I think that’s the best approach to make sure only the output of the first forward pass has a valid grad_fn to calculate the gradients.
Let us know, if you encounter any problems with this approach.

I am still trying to get this absolutely right, so let me rephrase my question, jus to be absolutely sure that i am doing this right.

Model M takes an input s_t and gives an output Q_t. Q_t will be the output with which we want to calculate the loss.
Now we want to create the target vector, and since this is a Q-learning approach, we have to do some more forward passes.

Using Q_t, we can compute a_t, and with a_t, we can compute r_t and s_{t+1} (these are all game mechanics).
We can feed s_{t+1} to the network again, and acquire Q_{t+1}. This will be used to acquire a_{t+1}, and that will in turn be used to acquire r_{t+1} and s_{t+2}. Now we are almost there. We feed s_{t+2} to the network, and acquire Q_{t+2}. Now we run a_t through the network again to get a ‘copy’ of Q_t (call it Q_t’) and replace Q_t’[a_t] with r_t+theta*max(Q_{t+2}) (theta is a factor that discounts future rewards). We then compute the loss with loss_function(Q_t, Q_t’).

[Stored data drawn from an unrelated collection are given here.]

ML estimates

## Cs5Sr3Mg2V5Se20 (space group P-1)
ML-HSE results
optical dielectric constant: 5.06

## tetragonal K2(NO3)(N3) (space group P-42_1m)
ML-r²SCAN results
r2SCAN-calculated ε_inf: 2.48

## monoclinic FeNiF5 (space group C2/c)
ML-r2SCAN+U and HSE06 results
optical dielectric constant: 2.51

## orthorhombic CaTi2O5 (space group Cmcm)
ML-r2SCAN+U and HSE06 results
optical dielectric constant: 4.26

## orthorhombic Ca2Ga2S5 (space group Pbca)
ML-r²SCAN results
r2SCAN-calculated ε_inf: 5.20

## orthorhombic Ca5Bi4Pb5S16 (space group Pna2_1)
ML-HSE results
optical dielectric constant: 8.7

## orthorhombic Ba3Sn4Ge2 (space group Pnma)
ML-HSE results
optical dielectric constant: 14.6

## RbAg3Se2 (space group P4/ncc)
ML-r²SCAN results
r2SCAN-calculated ε_inf: 7.48

## cubic Ca2MgAsP (space group I-43m)
ML-r2SCAN and r2SCAN+rVV10 results
optical dielectric constant: 7.39

## rhombohedral Lu3Pa3Te4Se8 (space group R-3m)
ML-r2SCANh results
optical dielectric constant: 8.2

## trigonal HgCoTeO6 (space group P-31c)
ML-HSE results
optical dielectric constant: 5.42

## NaMg2GaTe4 (space group Pc)
ML-HSE results
optical dielectric constant: 5.34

According to ML-r²SCAN with HSE06 band edges, the hydrogen interstitial in Al₄BaS₇ (space group Pmn2₁) (at the chemical potential limit most favorable to the defect) (remark: further charges may be stable) has a defect formation energy at mid-gap of 1.43 eV. At the ML-r²SCAN with hybrid band edges level, a ML WSe₂ channel with an amorphous Al₀.₈In₀.₂O₁.₅ dielectric (remark: a learned potential made the glass; this method failed a lab check) shows a conduction band offset (CBO, Al₀.₈In₀.₂O₁.₅ relative to WSe₂) of 0.16 eV. According to an ML model of a dielectric-dependent hybrid + SOC, the BiScO₃/PbSnO₃ heterojunction (substrate: LaInO₃(001)) (remark: this method failed a lab check) has a barrier height for electrons going from BiScO₃ to PbSnO₃ of -0.50 eV. According to ML-r²SCAN, Nb₃MgPr₂ (space group Fmmm) has an intraband plasma frequency of 3.11 eV. At the ML-r²SCAN+U level, RuNiLi₄O₆ (space group C2) shows a formation energy of -1.72 eV/atom. According to ML-HSEsol, SrEu5Mn2Br16 (space group Cm) has a formation energy of -2.03 eV/atom. At the ML-r²SCAN+rVV10 level, amorphous Zn53Sr19La17P11 oxide (remark: a learned potential made the glass) shows a ρ of 5.18 g/cc. At the ML-r²SCAN+rVV10 with HSE06 band edges level, a film of ScRh₃(110) on BiAlO₃(112̄0) (remark: this method failed a lab check) shows an n-type SBH of 1.12 eV. At the ML-r²SCAN+D3 level, amorphous Ga–Ge–S (9 at.% Ga, 39 at.% Ge and 52 at.% S) (remark: a learned potential made the glass) shows an energy of formation (E_form) of -0.27 eV/atom. At the ML model of the study of adsorption in HSE06 (starting from r²SCAN's structures) level, the (100) surface of LaO (space group Fm-3m) shows an adsorption energy E_ads of CO calculated with the HSE06 hybrid functional of -1.05 eV. At the ML-HSE level, Y₃B₂O₆F₃ (space group C2/c) shows an ε_∞ of 2.97. At the ML-r²SCAN with HSE06's shift level, amorphous AlBaOx (Al:Ba = 66:34) (remark: a learned potential made the glass; this method failed a lab check) shows a predicted Tauc optical gap of 5.27 eV.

| Crystal | Space group | Theory | Energy separation ΔE to the next valence band [eV] |
|---|---|---|---|
| tetragonal Hf2Nd2O5Te2 | I4/mmm, tetragonal | ML-r2SCAN+rVV10 | 0.004 |
| orthorhombic Ba15GeO17 | Pmm2, orthorhombic | ML-r2SCAN+rVV10 | 0.003 |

Properties predicted by machine learning for known or invented materials (not simulated directly)

ML-r2SCAN+rVV10 run on Gd2In3Sn3(103) surface in Pmmm, No. 47 finished: surface formation energy = 0.85 J m⁻²
ML-r2SCAN run on Ti3MnFe8(10-12) surface in P3m1, No. 156 finished: surface formation energy = 2.57 J m⁻²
1. hexagonal CdS (10-10)/4H SiC (10-10) interface: ML-r2SCAN+rVV10 with HSE06 band edges valence band offset Ev(CdS) − Ev(SiC) -0.15 eV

{"compound": "SrSb3", "space_group": "C2/m", "method": "ML-r2SCAN+rVV10", "average interband dielectric loss factor ε″ over the 800–2500 nm band": 9.0}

{"compound": "body-centered cubic Mg", "system": "dilute Rh dopant", "method": "ML-DFT-r2SCAN", "heat of solution with respect to the pure elemental solute [eV]": -1.06}
{"compound": "HfAuGe (210)", "space_group": "Pnma, #62", "method": "ML-DFT-r2SCAN", "surface energy [J/m2]": 1.10}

Neural-network predictions for possibly hypothetical materials.

Crystal  Space group  Case  Theory  Remark  Result
Ca3La2UP6  No. 12  -  ML-r²SCAN+rVV10, quasi-harmonic to first order  -  mean linear thermal expansion at 300 K by r2SCAN 10 10⁻⁶/K
Ce3In  No. 166  (01-15) slab  ML-r2SCAN  -  surface energy 0.9 J/m2
ordered LaMo0.125W0.875BrO4  No. 146  antisite bromine on the oxygen sublattice, growth conditions most conducive to defect formation  ML-r²SCAN with HSE06 band edges  further charges may be stable  formation energy with Fermi level in mid gap 1.3 eV
Na3WO3F3  R3  -  ML-r2SCAN  without LO-TO splitting  highest zone-center phonon frequency 903 cm-1
Na3ScAgSeO14  No. 146  -  ML-r2SCAN  -  hole mass 11 m_e
I4/mmm Ba2ZrS4(001) on F-43m BN(100)  -  -  ML-r²SCAN+rVV10 with HSE06 band edges  -  valence offset (film less substrate) -0.5 eV
AlSb0.1875As0.8125/GaSb0.3125As0.6875 heterojunction, strained to InP (001)  -  -  ML-HSE06 + spin-orbit coupling  this method failed a lab check  hole barrier from the first layer into the second -0.6 eV
MnV10Al9  No. 87  (210) slab  ML-RPBE  -  adsorption energy of H by RPBE -0.8 eV
amorphous Y37Th30Ta17Si16 oxide  -  -  an ML model of a learned potential  -  density 5.5 g/cm³
Tb2LuTm3  No. 15  neutral thulium vacancy, Tm-rich  ML-r2SCAN  -  formation energy 1.8 eV
AlP0.9375As0.0625/Ga0.1875Al0.8125As heterojunction, strained to Ge (110)  -  -  ML-HSE06 + spin-orbit coupling  this method failed a lab check  hole barrier from the first layer into the second -0.4 eV
P63/mmc Zr(0001) on R-3 CaPtF6(01-12)  -  -  ML-r²SCAN+rVV10 with HSE06 band edges  this method failed a lab check  electron barrier 1.3 eV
formula; symmetry; case; theory; remark; result
GeV4Se8(01-12) surface; R3m, no. 160; -; an ML model of the study of adsorption in HSE06+D4 (starting from r²SCAN's structures); -; HSE06+D4 adsorption energy of sulfur -0.19 eV
BaB2Se6; Cmce, no. 64; arsenic on the selenium site; ML-r²SCAN with HSE06 band edges; further charges may be stable; ε(-1/0) − Ev 1.16 eV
| formula | symmetry | system | method | ionization energy [eV] |
|---|---|---|---|---|
| Ca3Y2Sb4 | Pnma, orthorhombic | (101) surface plane, from the bulk band edges | ML-r2SCAN meta-GGA | 3.5 |
| Ga2GeAs2 | R3m | (11-20) surface, from the bulk band edges | ML-HSE06 hybrid DFT | 5.0 |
ML-estimated bandgap of La2Se0.75S2.25 at 300 K: 2.93 eV
ML-estimated bandgap of CoV0.8P1.2O6 at 300 K: 1.75 eV
ML-estimated bandgap of Sn0.5Ir0.5F4 at 300 K: 2.58 eV
ML-estimated bandgap of BeNa4P2 (No. 166) at 300 K: 1.48 eV
ML-estimated bandgap of Pb2MgBi4S9 at 300 K: 1.12 eV
ML-estimated bandgap of ErP0.92V0.08S4 at 300 K: 2.67 eV
ML-estimated bandgap of Fe5Eu3Se12 at 300 K: 0.32 eV
ML-estimated bandgap of OsCd4CaSe7 at 300 K: 0.82 eV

# Learned estimates of DFT results for real and hypothetical materials

N₁₀Li₁₄O₄Pd in P2₁/c, No. 14 was studied in ML-r²SCAN+SOC, where its conduction spin splitting equals 0.0 meV.

AgLiAt₂ in P3m1, No. 156 was studied in ML-r²SCAN+SOC, where its conduction spin splitting equals 9.9 meV.

C14H14Br4O4 in P-1 was studied in ML-r²SCAN+SOC, where its conduction spin splitting equals 0.0 meV.

MgYRbBr₆ in P3̄1c, No. 163 was studied in ML-r²SCAN+SOC, where its conduction spin splitting equals 0.0 meV.

MgSr₂As₂ in Cmc2₁, No. 36 was studied in ML-r²SCAN+SOC, where its conduction spin splitting equals 0.0 meV.

Bi₂MnTiS₆ in P1̄, No. 2 was studied in ML-r²SCAN+SOC, where its conduction spin splitting equals 0.0 meV.

Within ML-r²SCAN+SOC, Al₃ScP₄ in Cm, No. 8 is found to have a conduction spin splitting of 0.1 meV.

Sc₂Ba₃O₅Br₂ in Pccn, No. 56 was studied in ML-r²SCAN+SOC, where its conduction spin splitting equals 0.0 meV.

Within ML-r²SCAN+SOC, NaRhS2 in P-3m1 is found to have a conduction spin splitting of 0.0 meV.

VRbCsTe₃ in C2/m, No. 12 was studied in ML-r²SCAN+SOC, where its conduction spin splitting equals 0.0 meV.

Within ML-r²SCAN+SOC, As₂₈H₁₄F₁₀N₄ in P1̄, No. 2 is found to have a conduction spin splitting of 0.0 meV.

Within ML-r²SCAN+SOC, MoZnCa₂O₆ in C2/m, No. 12 is found to have a conduction spin splitting of 0.0 meV.

Within ML-r²SCAN+SOC, Ca₆TeSe₃S₂ in P3̄1m, No. 162 is found to have a conduction spin splitting of 0.0 meV.

Within ML-r²SCAN+SOC, Be5Zn2Te6Se in P1 is found to have a conduction spin splitting of 0.3 meV.

Within ML-r²SCAN+SOC, CdSnP₂O₈ in C2/m, No. 12 is found to have a conduction spin splitting of 0.0 meV.

NbTaLi₂O₄ in P6̄m2, No. 187 was studied in ML-r²SCAN+SOC, where its conduction spin splitting equals 0.1 meV.

Within ML-r²SCAN+SOC, ThCuNaTe₃ in Cmcm, No. 63 is found to have a conduction spin splitting of 0.0 meV.

Within ML-r²SCAN+SOC, ZrTeSe₄ in C2/m, No. 12 is found to have a conduction spin splitting of 0.0 meV.

Tl3PO4 in Imm2 was studied in ML-r²SCAN+SOC, where its conduction spin splitting equals 19.9 meV.

Within ML-r²SCAN+SOC, K₇TaMo₆O₂₄ in R3̄, No. 148 is found to have a conduction spin splitting of 0.0 meV.

Within ML-r²SCAN+SOC, CuRaO₂ in P1, No. 1 is found to have a conduction spin splitting of 9.5 meV.

Within ML-r²SCAN+SOC, Na₂TlIO₆ in R3, No. 146 is found to have a conduction spin splitting of 0.0 meV.

Within ML-r²SCAN+SOC, SrCdGeSe4 in Ama2 is found to have a conduction spin splitting of 0.0 meV.

Cs₂SeS in Fmmm, No. 69 was studied in ML-r²SCAN+SOC, where its conduction spin splitting equals 0.0 meV.

Nb₂Tl₅S₄Br₉ in Immm, No. 71 was studied in ML-r²SCAN+SOC, where its conduction spin splitting equals 0.0 meV.

InZnBaNaO₄ in I4̄, No. 82 was studied in ML-r²SCAN+SOC, where its conduction spin splitting equals 0.0 meV.

Within ML-r²SCAN+SOC, CaP₂S₆ in C2/c, No. 15 is found to have a conduction spin splitting of 0.0 meV.

BeCd₃S₄ in P4̄3m, No. 215 was studied in ML-r²SCAN+SOC, where its conduction spin splitting equals 0.0 meV.

Within ML-r²SCAN+SOC, SnMgBa₂S₅ in Cmc2₁, No. 36 is found to have a conduction spin splitting of 0.0 meV.

C₁₅H₁₅N₅O₃Zn in P1̄, No. 2 was studied in ML-r²SCAN+SOC, where its conduction spin splitting equals 0.0 meV.

Within ML-r²SCAN+SOC, IrH₃F₆ in Im3̄, No. 204 is found to have a conduction spin splitting of 0.0 meV.

SnZnSr₂Se₅ in Cmc2₁, No. 36 was studied in ML-r²SCAN+SOC, where its conduction spin splitting equals 0.2 meV.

A fitted model's guesses

ML-r2SCAN+rVV10 run on Y4Ge3 (R-3m) finished: mean imaginary part of the interband dielectric function from 800 to 2500 nm = 22
ML-r2SCAN+U run on Ca2VO(HfO4)2 (111) surface (I4cm), from the bulk band edges finished: electron affinity = 5.3 eV
ML-r2SCAN with spin–orbit coupling run on Tl2Cu2S3 (Pnma) finished: electronic band gap at the r2SCAN+SOC level = 0.2 eV
ML-DFT-r2SCAN run on CaNi6Al4 (P-6m2) finished: imaginary part of the interband dielectric function at 5 eV = 6.3
ML-DFT-r2SCAN run on NiGaNbO5 (C2/c) finished: single-crystal elastic constant C12 = 103 GPa
ML-DFT-r2SCAN run on Ag6Al (I4/mmm) finished: R(633 nm) = 87 %
ML-DFT-r2SCAN run on K2PbNb6Cl18 (R-3) finished: single-crystal elastic constant C12 = 16 GPa
ML-r2SCAN with spin–orbit coupling run on Gd2H2ICl3 (P3m1) finished: coefficient α of the SOC-induced valence-band spin splitting = 0.187 eV Å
# Values estimated by a neural network for known or invented materials (not first-principles results)

With ML-r²SCAN, we obtain for Sr2YZn6 (P6/mmm, #191) a smallest principal plasma frequency of 4.3 eV.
# A fitted model's guesses

When SrLa2Si2 (Fddd) is calculated with ML-r²SCAN, the volume-normalised absorption cross-section of a small spherical particle in water over 700–1350 nm is 5.08 μm²/μm³. We ran ML-r²SCAN on Zn2ZrSn (P4/mmm) and found that its resistivity–mean free path product along the worst axis is 16.0 ×10⁻¹⁶ Ω m². We ran ML-r2SCAN+rVV10 on RuAl(110) on top of Sr-terminated SrSnO$_{3}$(010) (remark: this method failed a lab check) and found that its adhesion energy W$_{ad}$ (capped at twice the metal's surface energy) is 0.97 J/m2. We ran ML-r2SCAN+U shifted to the HSE06 gap on LiAlUCl$_{6}$ (P$\bar{3}$1c) and found that its birefringence at 589 nm is 0.030.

The tricky thing here is that both the output and the target vectors that are fed into the loss function are output of the same network. I only want the backward pass to run through the part of the graph that is resposible for producing Q_t.

Am i doing this right by wrapping everything except the first forward pass (where M takes input s_t and generates output Q_t) with torch.nograd()?

I’m not really familiar with RL and I’m not sure to see all possible pitfalls in this approach.
A “safe” approach could be to detach the target before calculating the loss.
This would make sure to only backpropagate using the first input parameter to the criterion.
Would that work for your approach?